Wednesday, 27 May 2009
Gulangyu's Rubgy Invasion
Xiamen. Until a few months ago, Xiamen was just another port city in China that I only ever saw in supplier quotations. All that was to change a few months ago, though, when our (very much social) rugby union team were approached by the Xiamen Typhoons. Set up a couple of years ago, the Typhoons had yet to play a competitive match. With a few enthusiasts and many players who’d never laid eyes on the revered egg-shaped ball, they’d previously focussed on training and touch rugby matches. Now was time for a coming-out party.
And what a party. With the enthusiastic backing of the local community, and fantastic support from the business community, the Typhoons set about arranging the inaugural Xiamen Gulangyu 10s tournament. With just four teams (the Typhoons and Hong Kong’s Happy Valley Griffins were joined by the Guangzhou Rams and the Shanghai Hairy Crabs), the tournament would take place over just one day, with late kick-offs and plenty of time for the main event – the beach party. With painful memories of the recent Manila 10s tournament (leaving the hotel at 7 am two days running to get to the ground in time, and then hanging around until late), this sounded like heaven.
The cherry on the top of this rugby-flavoured icing was the ground on which the tournament took place. Gulangyu Island is to Xiamen as Shamian is to Guangzhou. A tiny colonial enclave, Gulangyu boasts no cars, some stunning architecture, and a 111-year old football pitch. Our mission was to show Gulangyu what they’d been missing all these years and, for the first time in its 111-year history, pick up the ball and run with it. That’s right, this was to be the first every rugby played on the beautiful Gulangyu pitch.

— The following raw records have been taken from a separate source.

Computed values

gas-phase dissociation CuCp(OH2) → Cu(OH2) + Cp by r²SCAN-D4//ωB97X-D3(BJ) (remark: not checked against measurements) → bond dissociation energy at 0 K 2.93 eV
CN adlayer on the Si-terminated Mo5Si3 (110) facet, surface cell area 1.01 nm² by rev-vdW-DF2 (remark: not checked against measurements) → coverage-dependent average formation energy per adsorbate, θ = 1.0 nm⁻², relative to CH4, NH3 and H2 in the gas phase 1.91 eV, coverage-dependent average formation energy per adsorbate, θ = 3.0 nm⁻², relative to CH4, NH3 and H2 in the gas phase 2.00 eV, coverage-dependent average formation energy per adsorbate, θ = 5.0 nm⁻², relative to CH4, NH3 and H2 in the gas phase 2.35 eV, coverage-dependent average formation energy per adsorbate, θ = 6.0 nm⁻², relative to CH4, NH3 and H2 in the gas phase 2.46 eV, coverage-dependent average formation energy per adsorbate, θ = 7.0 nm⁻², relative to CH4, NH3 and H2 in the gas phase 2.55 eV
reaction of Ni(tmeda)Cl2* with AlI2* to form Ni(tmeda)Cl* and AlClI2* on Al/Ni-terminated NiAl(110), tmeda: tetramethylethylenediamine by r²SCAN+rVV10//rev-vdW-DF2 (remark: this method puts whole depositions too far uphill; a pose with a barely broken bond is lower) → ΔEr (each adsorbed species calculated separately) -0.87 eV
non-crystalline In-Zn oxide of metal composition In:Zn = 5:1, O atom (neighbours In at 2.08 Å (which has 5 O), In at 2.11 Å (5 O), In at 2.27 Å (6 O), In at 2.27 Å (5 O)), undefected host, quenched structure no. 2 by DFT (r2SCAN) (remark: not checked against measurements; a learned potential made the glass) → initial-state contribution to the O 1s binding energy shift from the average over O atoms in the defect-free film 0.44 eV
the reaction AlCpCl2* → AlCl2* + (Cp)* on Al-terminated θ-CuAl2(001) by harmonic transition-state theory on RPBE//rev-vdW-DF2 → log₁₀ of the forward rate constant kf (s⁻¹) at 200 °C 5.2, log₁₀ of the forward rate constant kf (s⁻¹) at 300 °C 6.2, log₁₀ of the forward rate constant kf (s⁻¹) at 400 °C 6.9, 300 °C reverse rate constant per site at unit coverages, log10(k/s⁻¹) 5.8, log10 of the reactive sticking coefficient at 300 °C -4.0
clean Si(100)-p(2×2) with buckled dimers, Br atom (bonded to Si of the surface; one of 2 alike) of reacted Br2 (split into 2 × Br (on Si)), surface coverage 0.85 nm⁻² by r²SCAN+rVV10 (remark: other products may be lower) → length of the Br-Si bond to the substrate 2.24 angstrom, Δz above the uppermost heavy atom of the adsorbate-free surface 1.8 angstrom
orthorhombic palladium telluride (Pd3Te2) (No. 63), r2SCAN-optimized geometry with lattice parameters a < c < b by HSE06 + Boltzmann transport with a constant relaxation time (remark: the same calculation in r2SCAN missed its lab check on Hall coefficients for a constant mean free path; a component's sign depends on the scattering that is assumed; so anisotropic that a polycrystal's value can lie far from the mean) → ordinary Hall coefficient R0 at 295 K in a weak field parallel to a (negative for electron-like carriers) 1.34 ×10⁻¹⁰ m³/C, ordinary RH at 295 K (H ∥ b, low-field limit, negative if electron-like) -0.402 ×10⁻¹⁰ m³/C, weak-field ordinary Hall constant at 295 K for a c-axis field (positive if hole-like) 1.11 ×10⁻¹⁰ m³/C, orientationally averaged weak-field ordinary Hall coefficient at 295 K 0.684 ×10⁻¹⁰ m³/C
8-cation-layer α-Al2O3(10-10) slab (corundum, R-3c) in vacuum, indexed on a 4.8 × 4.8 × 13.0 Å cell, 2×1 cell, bare, doped with 1 Y for Al per 123 Å² cell, dopants in the second cation layer by r²SCAN+rVV10 (remark: this method missed its lab check) → energy of segregation from the film centre (negative if exothermic) -2.754 eV per Y
SiHF3 adsorbed on Mo/Si-terminated tetragonal MoSi2(110) by optB88-vdW//rev-vdW-DF2 (remark: the same calculation in rev-vdW-DF2 missed its lab check) → adsorption energy E_ads (negative = bound) -1.06 eV, formation energy E_f with respect to gaseous HF, SiH4 and H2 -5.13 eV
amorphous In-Ga-Zn-O (In:Ga:Zn = 3:1:1), O atom (bonded to 3 In and 1 Zn; 3.82 Å from the defect) at an O vacancy (charge +2; the missing O was bonded to 3 In; nearest metals In at 2.2 Å, In at 2.2 Å, In at 2.7 Å, In at 3.4 Å and In at 3.6 Å) by LAK on r²SCAN geometries (remark: such values missed their lab check; a learned potential made the glass; includes a lasting rearrangement of the glass) → ¹⁷O quadrupolar coupling constant C_Q 1.50 MHz
amorphous In-Ga-Zn-O (In:Ga:Zn = 1:4:1), O atom (neighbours Ga at 1.93 Å (which has 4 O), Zn at 1.97 Å (4 O), In at 2.24 Å (5 O), In at 2.25 Å (4 O); 2.79 Å from the defect) at an O vacancy (charge 0; the missing O was bonded to 1 In and 2 Ga; nearest metals In at 1.1 Å, Ga at 1.5 Å, Ga at 3.2 Å, Ga at 3.3 Å and Ga at 3.4 Å) by DFT (r2SCAN) (remark: not checked against measurements; a learned potential made the glass; includes a lasting rearrangement of the glass; with the core hole its sign may differ) → initial-state contribution to the O 1s binding energy shift from the average over O atoms in the defect-free film 0.49 eV, O 1s binding energy shift without final-state effects, relative to the same atom in the absence of the defect 0.65 eV
the gas-phase ion-pair formation e⁻ + ICN → CN⁻ + I⁺ + e⁻, parent molecule: cyanogen iodide by CCSD(T)//ωB97X-D3(BJ) (remark: not checked against measurements) → thermochemical threshold Eth(0 K) 9.65 eV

The Typhoons and Gulangyu ground staff had done a fantastic, innovative, job preparing for us. There were beer and food tents, plenty of shade and seats, and rugby posts approximated by leaving the football goals and adding bamboo uprights! So to the rugby. Luring the competition into a false sense of security with our receding hairlines, beer bellies, and magnificent tour shirts, we won the tournament. And then on to the beach party, to watch the moon rise over Taiwan in the distance, accompanied by fireworks. Spectacular. We may have won the rugby, but we were soundly beaten in the drinking ‘boat race,’ and didn’t fare much better on the bucking bronco either. Details, details.
I can’t wait for next year. My name will be first on the list for this tour, and I hope to spend a few extra days in Xiamen to see more of what looks like a fascinating place.